An expert at imprinting, in movie after movie, whatever the role, Larson's the bright star that follows you home…as nutty rocker Envy Adams opposite Michael Cera in Scott Pilgrim vs. The World (2010); the raging, emotionally abandoned daughter of Woody Harrelson in Rampart(2011); Jonah Hill's prom quest in 21 Jump Street (2012); Miles Teller's bittersweet heartbreak inThe Spectacular Now (2013); and Grace, a troubled supervisor caring for troubled teens in Short Term 12 (2013), a cri de coeur performance that crystallized Larson's forte—playing open and possible and true—not so much acting on-screen as existing.
Destin Daniel Cretton, Short Term 12's writer and director, recalls a scene in which Larson's character, overwhelmed by memories of her childhood abuse, loses control. "We were like, how are we going to make this believable?" Cretton says. "And I said, 'Let's just go try it.' Brie tried it, and afterward she looked at me and said, 'What the fuck was that?' Because it came out so real, and there's no way of directing someone into that moment. She's emotionally improvising every single time she plays a scene. It's exciting to watch. I never know what's going to happen, and often she doesn't know what's going to happen." It's not for nothing that Larson calls movie sets her "safe place to be unsafe."
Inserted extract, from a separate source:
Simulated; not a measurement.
{"material": "amorphous Ta₂O₅ on GaSb", "family": "amorphous insulators on silicon, germanium and other cubic channels", "design": {"channel": "GaSb", "host": "Ta", "guest": null, "share": 0.4, "nitrogen": 0}, "what": "one periodic stack of amorphous Ta₂O₅ and GaSb(001), with two interfaces", "formula": "Ga48Ta42O117Sb40", "method": "A stack is periodic, with two abrupt interfaces on GaSb(001), and has no native oxide, interlayer, hydrogen or fixed charge. Both of the channel's faces end in Ga. The insulator has just enough extra anions to take the electrons of the faces' cut bonds. The insulator was melted and quenched between the faces by the learned potential PET-MAD, with every mass set to 25 u, under restraints that keep the channel whole, its back bonds free of anions, the anions apart and the film unpolarised. Then r²SCAN relaxed it for up to about eight steps at one k-point, with the channel's inner planes held, and lined up the two sides by the potentials at their atoms. The insulator's edges are medians over 6 cells of the glass alone, which PET-MAD quenched and r²SCAN relaxed. They are from PBE0 with 1/ε∞ of exact exchange, in one snapshot of PET-MAD's zero-point and 300 K vibrations. The channel's edges are HSE06's at r²SCAN's lattice, with the valence edge raised as spin–orbit coupling raises r²SCAN's. The code is our DFT code, but for the channel's lattice and spin–orbit shift and the glass's ε∞, which are VASP's.", "check_against_measurements": {"summary": "This method failed its check, against internal photoemission from one group on 12 channels and photoemission from seven groups on silicon. Between channels, a change in the insulator's conduction edge over the channel's valence edge was 0.68 eV off (root mean square), where 0.5 was allowed and predicting no change gives 0.70. A change of insulator was 0.69 eV off for electrons, against 0.64, and 0.87 for holes, against 0.92. Without silica, both were about twice as far off as predicting no change. Against internal photoemission, the conduction edges of insulators other than silica lay 0.5 eV too low on silicon, on average, and 0.5 eV too high on germanium. Barriers for holes were 0.7 eV too high on average, and Al₂O₃'s and HfO₂'s on silicon 0.9 to 2.3 eV too high. Nine of the alloy channels weren't compared, SiGe among them. The channel's gap, which the barrier for electrons subtracts, is unchecked, as are the density, the permittivity and the bonds.", "properties": {}}, "caveats": ["The potential feels no long-range field, and it sets where the ions near the interface end up, and so the interface's dipole. Melting eight pairs again in r²SCAN moved their mean barriers by up to 0.7 eV, and the standard errors leave that out.", "A stack has a gap if r²SCAN gives it over 0.3 eV at its one k-point. The others are averaged in, and the mean is unsound if they are the majority.", "By our own rule, a cell is partly crystallised if its cations' strongest Bragg peak is over half a perfect crystal's. Glassy ones have 0.15 to 0.4 of it, and some lie between.", "The hybrid's gaps of these glasses can miss those of real films by about 2 eV either way. Silica's is 9.9 eV against a measured 8.9 (Afanas'ev and Stesmans, 2000)."], "this_stack": {"electron_barrier_ev": 1.714, "hole_barrier_ev": 3.449, "r2scan_gap_at_one_k_point_ev": 1.05}, "mean_of_all_stacks": {"electron_barrier_ev": 1.364, "hole_barrier_ev": 3.799, "percent_with_a_gap": 100.0}, "partly_crystallised": false, "strongest_bragg_peak_of_the_cations": 0.204, "mean_atom_of_the_channel_faces": {"bonds_to_insulator_anions": 2.062, "bonds_to_insulator_cations": 0.062, "bonds_along_the_face": 0.0, "share_with_under_four_bonds": 0.062}, "largest_force_left_ev_angstrom": 0.32, "quench_ps": 13.8, "structure_from_learned_potential": {"lattice_angstrom": [[12.272, 0.0, 0.0], [0.0, 12.272, 0.0], [0.0, 0.0, 34.708]], "sites_fractional": [["Ga", 0.9549, 0.9864, 0.4521], ["Ga", 0.2432, 0.223, 0.4332], ["Ga", 0.0269, 0.5159, 0.4419], ["Ga", 0.2324, 0.7262, 0.4343], ["Ga", 0.5449, 0.0149, 0.4595], ["Ga", 0.7186, 0.2197, 0.4398], ["Ga", 0.5053, 0.4857, 0.4448], ["Ga", 0.777, 0.7716, 0.4375], ["Sb", 0.1261, 0.3721, 0.397], ["Sb", 0.3923, 0.1086, 0.3998], ["Sb", 0.1112, 0.8809, 0.403], ["Sb", 0.3886, 0.6242, 0.3966], ["Sb", 0.625, 0.3715, 0.3969], ["Sb", 0.8699, 0.118, 0.3986], ["Sb", 0.6216, 0.8804, 0.4001], ["Sb", 0.8867, 0.6257, 0.398], ["Ga", 0.9962, 0.246, 0.3543], ["Ga", 0.2494, 0.0004, 0.3565], ["Ga", 0.0036, 0.755, 0.3537], ["Ga", 0.2551, 0.5008, 0.354], ["Ga", 0.4941, 0.2473, 0.3541], ["Ga", 0.7465, 0.9961, 0.3538], ["Ga", 0.5045, 0.7562, 0.3536], ["Ga", 0.751, 0.5009, 0.355], ["Sb", 0.125, 0.125, 0.3094], ["Sb", 0.375, 0.375, 0.3094], ["Sb", 0.125, 0.625, 0.3094], ["Sb", 0.375, 0.875, 0.3094], ["Sb", 0.625, 0.125, 0.3094], ["Sb", 0.875, 0.375, 0.3094], ["Sb", 0.625, 0.625, 0.3094], ["Sb", 0.875, 0.875, 0.3094], ["Ga", 0.0, 0.0, 0.2652], ["Ga", 0.25, 0.25, 0.2652], ["Ga", 0.0, 0.5, 0.2652], ["Ga", 0.25, 0.75, 0.2652], ["Ga", 0.5, 0.0, 0.2652], ["Ga", 0.75, 0.25, 0.2652], ["Ga", 0.5, 0.5, 0.2652], ["Ga", 0.75, 0.75, 0.2652], ["Sb", 0.125, 0.375, 0.221], ["Sb", 0.375, 0.125, 0.221], ["Sb", 0.125, 0.875, 0.221], ["Sb", 0.375, 0.625, 0.221], ["Sb", 0.625, 0.375, 0.221], ["Sb", 0.875, 0.125, 0.221], ["Sb", 0.625, 0.875, 0.221], ["Sb", 0.875, 0.625, 0.221], ["Ga", 0.0, 0.25, 0.1768], ["Ga", 0.25, 0.0, 0.1768], ["Ga", 0.0, 0.75, 0.1768], ["Ga", 0.25, 0.5, 0.1768], ["Ga", 0.5, 0.25, 0.1768], ["Ga", 0.75, 0.0, 0.1768], ["Ga", 0.5, 0.75, 0.1768], ["Ga", 0.75, 0.5, 0.1768], ["Sb", 0.125, 0.125, 0.1326], ["Sb", 0.375, 0.375, 0.1326], ["Sb", 0.125, 0.625, 0.1326], ["Sb", 0.375, 0.875, 0.1326], ["Sb", 0.625, 0.125, 0.1326], ["Sb", 0.875, 0.375, 0.1326], ["Sb", 0.625, 0.625, 0.1326], ["Sb", 0.875, 0.875, 0.1326], ["Ga", 0.9889, 0.0098, 0.0911], ["Ga", 0.252, 0.2523, 0.0874], ["Ga", 0.999, 0.4992, 0.0852], ["Ga", 0.2597, 0.7381, 0.0918], ["Ga", 0.5029, 0.0016, 0.0892], ["Ga", 0.7467, 0.2539, 0.0844], ["Ga", 0.5051, 0.4948, 0.0855], ["Ga", 0.7493, 0.7525, 0.0864], ["Sb", 0.1416, 0.3854, 0.0431], ["Sb", 0.3866, 0.1275, 0.044], ["Sb", 0.1261, 0.8756, 0.0602], ["Sb", 0.3823, 0.6311, 0.0436], ["Sb", 0.6174, 0.3695, 0.0345], ["Sb", 0.8797, 0.1268, 0.0406], ["Sb", 0.622, 0.885, 0.0419], ["Sb", 0.8774, 0.6391, 0.04], ["Ga", 0.0573, 0.2128, 0.0067], ["Ga", 0.2538, 0.9819, 0.0154], ["Ga", 0.0432, 0.7646, 0.0041], ["Ga", 0.2462, 0.5523, 0.9888], ["Ga", 0.4661, 0.2477, 0.9837], ["Ga", 0.7421, 0.0135, 0.9966], ["Ga", 0.4523, 0.8095, 0.0003], ["Ga", 0.7319, 0.5265, 0.9969], ["O", 0.3384, 0.2414, 0.7371], ["O", 0.4325, 0.9719, 0.7609], ["O", 0.6011, 0.7387, 0.63], ["O", 0.368, 0.4307, 0.4597], ["Ta", 0.568, 0.0808, 0.647], ["Ta", 0.578, 0.6143, 0.7321], ["O", 0.5231, 0.9787, 0.9236], ["O", 0.2082, 0.4563, 0.9496], ["Ta", 0.8382, 0.1818, 0.6554], ["O", 0.4107, 0.858, 0.6268], ["O", 0.454, 0.5763, 0.7588], ["O", 0.0678, 0.6023, 0.8391], ["O", 0.1604, 0.8111, 0.8423], ["O", 0.9815, 0.0438, 0.9202], ["O", 0.0113, 0.9676, 0.7834], ["Ta", 0.8804, 0.3587, 0.5136], ["O", 0.2137, 0.1294, 0.9121], ["O", 0.1028, 0.0674, 0.8482], ["Ta", 0.8464, 0.9586, 0.9028], ["O", 0.9985, 0.0531, 0.4978], ["O", 0.3168, 0.8692, 0.9836], ["O", 0.3014, 0.7767, 0.4776], ["O", 0.9785, 0.1944, 0.7779], ["Ta", 0.4981, 0.6189, 0.9394], ["O", 0.6003, 0.9741, 0.6091], ["Ta", 0.1497, 0.3721, 0.5673], ["O", 0.0377, 0.0753, 0.5703], ["Ta", 0.6168, 0.4712, 0.5421], ["O", 0.4338, 0.6468, 0.6755], ["O", 0.6371, 0.3236, 0.8646], ["Ta", 0.5463, 0.8379, 0.5938], ["O", 0.8338, 0.4086, 0.8464], ["O", 0.2245, 0.8743, 0.7766], ["O", 0.889, 0.6246, 0.8881], ["O", 0.0806, 0.4117, 0.8138], ["O", 0.1585, 0.6782, 0.9845], ["O", 0.1891, 0.4016, 0.5098], ["O", 0.6082, 0.7655, 0.7399], ["O", 0.7283, 0.7261, 0.4858], ["O", 0.2636, 0.5313, 0.8533], ["O", 0.8491, 0.2325, 0.7086], ["O", 0.5021, 0.4418, 0.6313], ["Ta", 0.0676, 0.2376, 0.6549], ["O", 0.4735, 0.5055, 0.8367], ["Ta", 0.7372, 0.8563, 0.5145], ["O", 0.9115, 0.2965, 0.6358], ["O", 0.1715, 0.5309, 0.5738], ["O", 0.12, 0.7019, 0.91],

At the same time, says her Spectacular Now director, James Ponsoldt, "she's an incredibly specific actor, so in control. When she's doing a comedic performance, things like Scott Pilgrim, 21 Jump Street, her timing is impeccable. She's an unbelievable comedienne. She reminds me of a young Madeline Kahn." (Kahn's classic films include What's Up, Doc?, Young Frankenstein, and Paper Moon.)
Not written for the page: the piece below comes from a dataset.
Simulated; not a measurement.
{"formula": "MgNi15Al4", "space_group": "P4/mmm", "property": "Bader charges", "method": {"name": "r²SCAN, with Bader's analysis of the density", "program": "our DFT code", "known_error": "In our tests on over 100 crystals, our DFT code's and VASP's mean charges of an element differed by 0.01 e in the median, and by about 0.3 e at most, in perchlorates, where our DFT code's match a calculation with all the electrons."}, "notes": ["Sites are numbered by element in the order of the structure's list, and are given only where an element's atoms differ by 0.05 e or more.", "A Bader charge is not an oxidation state: in a salt it's usually smaller, and in an alloy it also counts how the atoms share the space.", "Our own script averages the atoms' charges, and gives any maximum of the density on a bond between two like atoms of a non-metal or metalloid to those atoms.", "Electrons between the atoms, as in an electride, count as an atom's unless the density has a maximum there.", "The remaining notes are on the crystal's structure and ground state.", "r²SCAN can give a metal moments that are too large, or that the real one lacks, and can choose the wrong order."], "structure": {"cell": {"a": 3.544, "c": 17.684}, "sites": [["Mg", "1a", 0, 0, 0], ["Ni", "1c", 0.5, 0.5, 0], ["Ni", "2e", 0, 0.5, 0.5], ["Ni", "2h", 0.5, 0.5, 0.2032], ["Ni", "2h", 0.5, 0.5, 0.4011], ["Ni", "4i", 0, 0.5, 0.1047], ["Ni", "4i", 0, 0.5, 0.3018], ["Al", "2g", 0, 0, 0.2025], ["Al", "2g", 0, 0, 0.4009]], "relaxed_in": "r²SCAN", "starting_structure": "a calculated one from the Alexandria database"}, "values": {"mean_charges_e": {"Mg": 1.59, "Ni": -0.65, "Al": 2.04}, "charges_of_unlike_sites_e": {"Ni1": -0.57, "Ni2": -0.69, "Ni3": -0.65, "Ni4": -0.65, "Ni5": -0.61, "Ni6": -0.69}, "mean_basin_volumes_Å3": {"Mg": 4.7, "Ni": 13.2, "Al": 5.0}}, "ground_state": {"method": "r²SCAN", "program": "our DFT code", "energy_above_hull_meV_per_atom": 19, "magnetic_order": "ferromagnetic"}, "run_times": {"this_property": ["Our DFT code, r²SCAN single point with Bader charges (20 atoms, 1,014 k-points, spin-polarised): 89 s on 16 vCPUs (AMD EPYC)."]}}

Up until recently, Larson's talent for shape-shifting allowed her to move easily through the world, but now that she's morphed from Schumer's sunny, blond, domesticated little sister in the box-office hit Trainwreck to the dark, desperate, damaged mother, "Ma," in the critically acclaimed, multi-award-nominated Room, all that's changed.
"People have a Brie Larson neuron," she says. "So if I enter a restaurant, whether they want it or not, I'm a face that, when they see me, a part of their brain lights up and goes, 'Oh, I know this person'—the same way as if your sister walked in. To have that simultaneously happening with my own personal journey of playing Ma, whose perception of the world is fearful, and who has a lot of issues with males and is afraid of being noticed, afraid of standing out, afraid of being a target—to have that be crashing simultaneously with being more of a public face—really weird."
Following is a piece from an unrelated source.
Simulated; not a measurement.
{"material": "I4₁/amd Mo₂N(100) on Fddd TiGe₂(010)", "family": "joints between two conductors", "design": {"substrate": "TiGe2", "film": "Mo2N", "fit": 1}, "method": "One abrupt interface between two stoichiometric slabs in vacuum, at 0 K, with the film strained to the substrate. Indices are on the axes of each space group's standard setting. Each crystal was relaxed beforehand in r²SCAN+rVV10 in VASP. The learned potential PET-MAD ranked its faces and endings, and with D3 chose the arrangement, and but for magnetic metals and some other magnets set the film's thinning and inner displacements and each slab's far face, which DFT holds as they are. r²SCAN+rVV10 in our DFT code (PAW, 480 eV, dipole correction) relaxed up to 6 Å on each side of the interface, and the same atoms of each slab alone, for up to three pairs of endings. The values are those of the pair with the highest work of separation less the cost of its two cuts, which is the potential's less what the bare slabs gain in DFT.", "check_against_measurements": {"summary": "The works were compared with published values for 30 pairs. The 6 pairs of solid elements, whose values rest on estimated surface energies, were 0.27 J/m² off (root mean square), but the 24 of a metal on a carbide, nitride or boride, mostly measured as liquid drops and then raised by 28% (the median by which the solid metals' calculated surface energies exceed their liquids' measured surface tensions), were 1.3 J/m² too high on average, and their differences hardly beat predicting none (1.15 against 1.26 J/m²). The work functions of 41 faces, nearly all of elements, were 0.31 eV off, and 0.11 eV too low on average. Works between other compounds, and the distance, are unchecked. About a fifth of the library was added after this comparison: most of its magnets, ordered alloys and semimetals, every crystal of over 24 atoms, and those with Pr, Nd or a noble gas.", "properties": {"work of separation": {"bar": "missed, with an error in a change of 1.18 J/m², against a bar of 0.45 and 1.44 for predicting no change", "least_change_taken_as_resolved": "1.45 J/m²"}, "contact potential": {"bar": "missed, with an error in a change of 0.41 eV, against a bar of 0.30 and 0.82 for predicting no change", "least_change_taken_as_resolved": "0.45 eV"}}}, "warnings": ["Nothing tests how far the two crystals would react in time, or whether this interface could be grown. Other faces, endings or oxygen contents can give very different values."], "caution": "Some of these results are doubtful; see the notes after them.", "substrate": {"formula": "TiGe2", "space_group": "Fddd", "lattice_lengths_A": [5.016, 8.589, 8.74], "face": "(010)", "cells_in_the_ending": 1, "outer_planes_before_relaxing": "Ge, Ti at 0.7 Å, Ge at 1.4 Å, Ge at 2.1 Å", "on_the_relaxed_bare_face": "each element's outermost atom lies at a depth of 0.0 Å for Ge and 0.7 Å for Ti", "bare_work_function_eV": 4.67}, "film": {"formula": "Mo2N", "space_group": "I4_1/amd", "lattice_lengths_A": [4.255, 4.255, 7.913], "face": "(100)", "cells_in_the_ending": 1, "outer_planes_before_relaxing": "Mo₄N₂, Mo₄N₂ at 2.1 Å", "on_the_relaxed_bare_face": "each element's outermost atom lies at a depth of 0.0 Å for N and 0.2 Å for Mo", "note": "The lattice lengths are the unstrained crystal's, and the bare levels the strained film's.", "bare_work_function_eV": 4.12}, "fit": "2 cells of Mo₂N(100) on 3 of TiGe₂(010), with [011] along [30-1], in 65.8 Å² and 126 atoms; the film is strained by +2.2% and −4.5% in the plane and +1.4% along its normal", "values": {"work_of_separation_J_per_m2": 2.7, "shortest_distance_across_A": 1.9, "contact_potential_eV": -0.55}, "standard_errors": {}, "definitions": {"work_of_separation_J_per_m2": "The energy to part the interface into two relaxed slabs, with the film still strained.", "shortest_distance_across_A": "The shortest distance between an atom of the substrate and one of the film.", "contact_potential_eV": "The film's work function less the substrate's, on the bare faces that join."}, "search": ["the learned potential PET-MAD, with D3's dispersion, relaxed 32 placings, and has a work of separation of 2.81 J/m² for this one", "TiGe₂ ends, before relaxing and in one cell of its face, in Ge, Ti at 0.7 Å, Ge at 1.4 Å, Ge at 2.1 Å", "Mo₂N ends, before relaxing and in one cell of its face, in Mo₄N₂, Mo₄N₂ at 2.1 Å"], "other_endings": [], "bonding": "shortest distance across 1.90 Å (N–Ti, the film's atom first); contacts within 1.17 times their covalent radii and 0.7 Å of both atoms' shortest: N–Ti 3.0 per nm² at 1.90–2.09 Å, Mo–Ge 16.7 per nm² at 2.52–2.87 Å, Mo–Ti 6.1 per nm² at 2.71–3.31 Å", "structure": {"cell_A": [[7.523, 4.37, 0.0], [-7.523, 4.37, 0.0], [0.0, 0.0, 38.4]], "symbols": "Ge Ti Ge Ge Ti Ge Ge Ti Ge Ge Ti Ge Ge Ti Ge Ge Ti Ge Ge Ti Ge Ge Ti Ge Ge Ti Ge Ge Ti Ge Ge Ti Ge Ge Ti Ge Ge Ti Ge Ge Ti Ge Ge Ti Ge Ge Ti Ge Ge Ti Ge Ge Ti Ge Mo Mo Mo Mo N N Mo Mo Mo Mo N N Mo Mo Mo Mo N N Mo Mo Mo Mo N N Mo Mo Mo Mo N N Mo Mo Mo Mo N N Mo Mo Mo Mo N N Mo Mo Mo Mo N N Mo Mo Mo Mo N N Mo Mo Mo Mo N N Mo Mo Mo Mo N N Mo Mo Mo Mo N N", "substrate_atoms": 54, "positions_from_the_learned_potential_A": [[1.27, 6.56, 6.86], [-2.5, 4.37, 7.58], [-1.24, 6.55, 8.07], [0.0, 4.36, 8.69], [1.25, 6.55, 9.63], [-2.51, 4.37, 10.31], [-1.26, 6.56, 10.95], [-0.0, 4.37, 11.67], [1.25, 6.55, 12.4], [-2.51, 4.37, 13.13], [-1.25, 6.55, 13.84], [0.01, 4.38, 14.54], [1.26, 6.53, 15.28], [-2.52, 4.38, 15.88], [-3.71, 2.18, 16.59], [-0.28, 4.45, 17.64], [1.21, 6.47, 18.13], [-3.97, 2.41, 19.06], [-3.75, 6.56, 6.86], [-7.52, 4.37, 7.58], [1.26, 2.18, 8.07], [-5.01, 4.36, 8.69], [-3.76, 6.55, 9.63], [-7.52, 4.37, 10.31], [1.25, 2.19, 10.95], [-5.02, 4.37, 11.67], [-3.76, 6.55, 12.4], [0.0, 0.0, 13.13], [1.24, 2.2, 13.87], [-5.04, 4.36, 14.55], [3.73, 2.19, 15.22], [-7.5, 4.38, 16.06], [-1.2, 6.55, 16.58], [-5.03, 4.36, 17.3], [-3.39, 6.22, 18.04], [7.37, 4.35, 18.8], [-1.24, 2.19, 6.86], [2.51, 4.37, 7.58], [-3.75, 2.18, 8.07], [5.02, 4.36, 8.69], [-1.25, 2.18, 9.63], [2.51, 4.37, 10.31], [3.76, 6.56, 10.95], [5.02, 4.37, 11.67], [-1.25, 2.18, 12.4], [2.51, 4.37, 13.13], [-3.76, 2.18, 13.81], [5.03, 4.37, 14.55], [-1.2, 2.2, 15.25], [2.5, 4.35, 15.94], [1.16, 2.25, 16.89], [5.08, 4.38, 17.35], [-1.41, 2.29, 18.3], [2.76, 4.02, 18.47], [-0.28, 0.31, 31.24], [4.38, 4.05, 31.25], [-1.15, 3.17, 31.1], [1.49, 3.38, 31.11], [-5.87, 3.67, 31.54], [2.45, 5.06, 31.54], [-0.18, 4.85, 29.1], [0.52, 1.69, 29.1], [-1.19, 7.49, 29.27], [1.52, 7.8, 29.27], [1.55, 3.51, 29.1], [-4.98, 5.22, 29.09], [-0.23, 0.4, 26.98], [4.33, 3.97, 26.98], [-1.17, 3.13, 26.98], [1.52, 3.42, 26.98], [-5.95, 3.55, 27.08], [2.52, 5.19, 27.08], [-0.23, 4.77, 24.87], [0.57, 1.77, 24.89], [-1.18, 7.49, 24.91], [1.52, 7.78, 24.88], [1.56, 3.55, 24.88], [-4.99, 5.18, 24.84], [-0.19, 0.46, 22.74], [4.31, 3.93, 22.76], [-1.22, 3.14, 22.56], [1.5, 3.43, 22.7], [-5.95, 3.5, 22.76], [2.52, 5.22, 22.82], [-0.35, 4.76, 20.43], [0.53, 1.7, 20.62], [-1.25, 7.27, 20.71], [1.57, 7.81, 20.62], [1.43, 3.48, 20.65], [-4.98, 5.19, 20.53], [-4.04, 2.5, 31.24], [0.61, 6.23, 31.25], [-4.91, 5.35, 31.1], [-2.28, 5.56, 31.11], [-2.11, 1.48, 31.54], [-1.32, 7.25, 31.54], [3.58, 2.67, 29.1], [-3.24, 3.88, 29.1], [2.58, 5.3, 29.27], [5.28, 5.62, 29.27], [-2.21, 5.69, 29.1], [-1.22, 3.04, 29.09], [-3.99, 2.58, 26.98], [0.57, 6.16, 26.98], [-4.93, 5.32, 26.98], [-2.24, 5.6, 26.98], [-2.19, 1.36, 27.08], [-1.24, 7.38, 27.08], [3.52, 2.59, 24.87], [-3.2, 3.94, 24.9], [2.6, 5.31, 24.9], [5.29, 5.61, 24.88], [-2.2, 5.73, 24.81], [-1.23, 3.0, 24.76], [-3.96, 2.63, 22.76], [0.53, 6.1, 22.68], [-4.92, 5.29, 22.64], [-2.23, 5.63, 22.71], [-2.18, 1.34, 22.67], [-1.21, 7.42, 22.76], [3.54, 2.59, 20.62], [-3.06, 4.17, 20.6], [2.47, 5.2, 20.73], [5.23, 5.38, 20.55], [-2.29, 5.88, 19.66], [-1.27, 2.88, 20.36]], "relaxed_positions_A": [[1.27, 6.56, 6.86], [-2.5, 4.37, 7.58], [-1.24, 6.55, 8.07], [0.0, 4.36, 8.69], [1.25, 6.55, 9.63], [-2.51, 4.37, 10.31], [-1.26, 6.56, 10.95], [-0.0, 4.37, 11.67], [1.25, 6.55, 12.4], [-2.51, 4.37, 13.13], [-1.26, 6.55, 13.86], [-0.0, 4.39, 14.61], [1.27, 6.54, 15.28], [-2.54, 4.38, 15.92], [-3.72, 2.18, 16.73], [-0.22, 4.41, 17.7], [1.29, 6.43, 18.19], [-3.88, 2.44, 19.27], [-3.75, 6.56, 6.86], [-7.52, 4.37, 7.58], [1.26, 2.18, 8.07], [-5.01, 4.36, 8.69], [-3.76, 6.55, 9.63], [-7.52, 4.37, 10.31], [1.25, 2.19, 10.95], [-5.02, 4.37, 11.67], [-3.76, 6.55, 12.4], [0.0, 0.0, 13.13], [1.25, 2.2, 13.91], [-5.04, 4.37, 14.59], [3.74, 2.19, 15.19], [-7.52, 4.35, 16.06], [-1.2, 6.51, 16.65], [-5.08, 4.35, 17.34], [-3.58, 6.36, 17.92], [7.34, 4.25, 18.91], [-1.24, 2.19, 6.86], [2.51, 4.37, 7.58], [-3.75, 2.18, 8.07], [5.02, 4.36, 8.69], [-1.25, 2.18, 9.63], [2.51, 4.37, 10.31], [3.76, 6.56, 10.95], [5.02, 4.37, 11.67], [-1.25, 2.18, 12.4], [2.51, 4.37, 13.13], [-3.76, 2.19, 13.87], [5.04, 4.37, 14.59], [-1.22, 2.2, 15.25], [2.48, 4.34, 15.97], [1.15, 2.23, 16.89], [5.09, 4.38, 17.37], [-1.37, 2.29, 18.49], [2.72, 4.13, 18.54], [-0.24, 0.18, 31.36], [4.41, 3.92, 31.36], [-1.11, 3.04, 31.22], [1.52, 3.25, 31.22], [-5.84, 3.54, 31.65], [2.48, 4.93, 31.65], [-0.14, 4.72, 29.22], [0.56, 1.56, 29.22], [-1.15, 7.35, 29.39], [1.56, 7.67, 29.39], [1.59, 3.38, 29.22], [-4.94, 5.09, 29.21], [-0.19, 0.26, 27.1], [4.37, 3.84, 27.1], [-1.14, 3.0, 27.1], [1.56, 3.29, 27.1], [-5.91, 3.41, 27.19], [2.56, 5.06, 27.2], [-0.19, 4.61, 24.97], [0.58, 1.64, 24.99], [-1.11, 7.36, 25.01], [1.56, 7.67, 24.97], [1.63, 3.39, 25.0], [-5.02, 5.09, 24.96], [-0.17, 0.32, 22.76], [4.36, 3.82, 22.86], [-1.17, 3.04, 22.66], [1.46, 3.36, 22.85], [-5.88, 3.39, 22.85], [2.59, 5.08, 22.91], [-0.09, 4.59, 20.57], [0.6, 1.6, 20.69], [-1.19, 7.03, 20.74], [1.57, 7.74, 20.74], [1.56, 3.34, 20.8], [-4.96, 5.12, 20.65], [-4.0, 2.37, 31.36], [0.65, 6.1, 31.36], [-4.87, 5.22, 31.22], [-2.24, 5.43, 31.22], [-2.07, 1.35, 31.65], [-1.28, 7.11, 31.65], [3.62, 2.54, 29.22], [-3.21, 3.75, 29.22], [2.61, 5.17, 29.39], [5.32, 5.48, 29.39], [-2.17, 5.56, 29.22], [-1.18, 2.91, 29.21], [-3.95, 2.45, 27.1], [0.61, 6.02, 27.1], [-4.9, 5.18, 27.1], [-2.21, 5.47, 27.1], [-2.15, 1.23, 27.19], [-1.2, 7.24, 27.2], [3.59, 2.45, 25.0], [-3.16, 3.83, 25.0], [2.66, 5.16, 24.98], [5.3, 5.49, 24.96], [-2.12, 5.6, 24.97], [-1.25, 2.89, 24.91], [-3.92, 2.52, 22.85], [0.57, 6.0, 22.78], [-4.84, 5.17, 22.77], [-2.22, 5.49, 22.86], [-2.12, 1.24, 22.73], [-1.16, 7.25, 22.8], [3.5, 2.58, 20.68], [-2.95, 4.42, 20.68], [2.56, 5.15, 20.84], [5.31, 5.24, 20.63], [-2.55, 6.1, 19.49], [-1.21, 2.82, 20.51]], "largest_force_eV_per_A": 0.073}, "notes_on_the_results": {"warnings": ["The joined cell has rearranged, moving an atom of Ge in TiGe₂ by 2.4 Å and an atom of N in Mo₂N by 1.3 Å, and another search could end elsewhere."]}, "run_times": ["structure search with the learned potential PET-MAD and D3 (126 atoms): 237 s on 16 vCPUs (AMD EPYC).", "r²SCAN+rVV10 relaxation of a slab in our DFT code, 3 runs (54 to 126 atoms): 110 to 713 s each on 16 vCPUs (Intel Xeon).", "r²SCAN+rVV10 single point of a slab in our DFT code, 3 runs (54 to 126 atoms): 48 to 259 s each on 16 vCPUs (Intel Xeon)."]}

Larson frets; she knows there's no having it both ways. "Will there be a time when I can't just go to a museum alone, to just be a pedestrian?" she says. "Lindsay Lohan could not be a pedestrian anymore. She couldn't go anywhere and not be treated differently, talked to differently, looked at differently. And that's the thing that's eating her alive."

As hummingbirds hum above the Sunset Marquis garden restaurant, fat koi swim in the pond below, and diners' neurons fire all around, Larson sits and scans the menu. You can see how readily her face—free of makeup, with high cheekbones and hooded, brown, intelligent eyes—lends itself to transformation. She can be the weary migrant mother in a Dorothea Lange photograph, the stunning dominatrix in a Helmut Newton ad. Right now, as herself, she's simply lovely. And hungry. "Always hungry," Larson says, turning to the waiter: "Can I have scrambled egg whites with vegetables, whole wheat toast, and berries instead of potatoes?" Welcome to awards season, that time of year when even Fitbit addicts see a red carpet looming like a plank.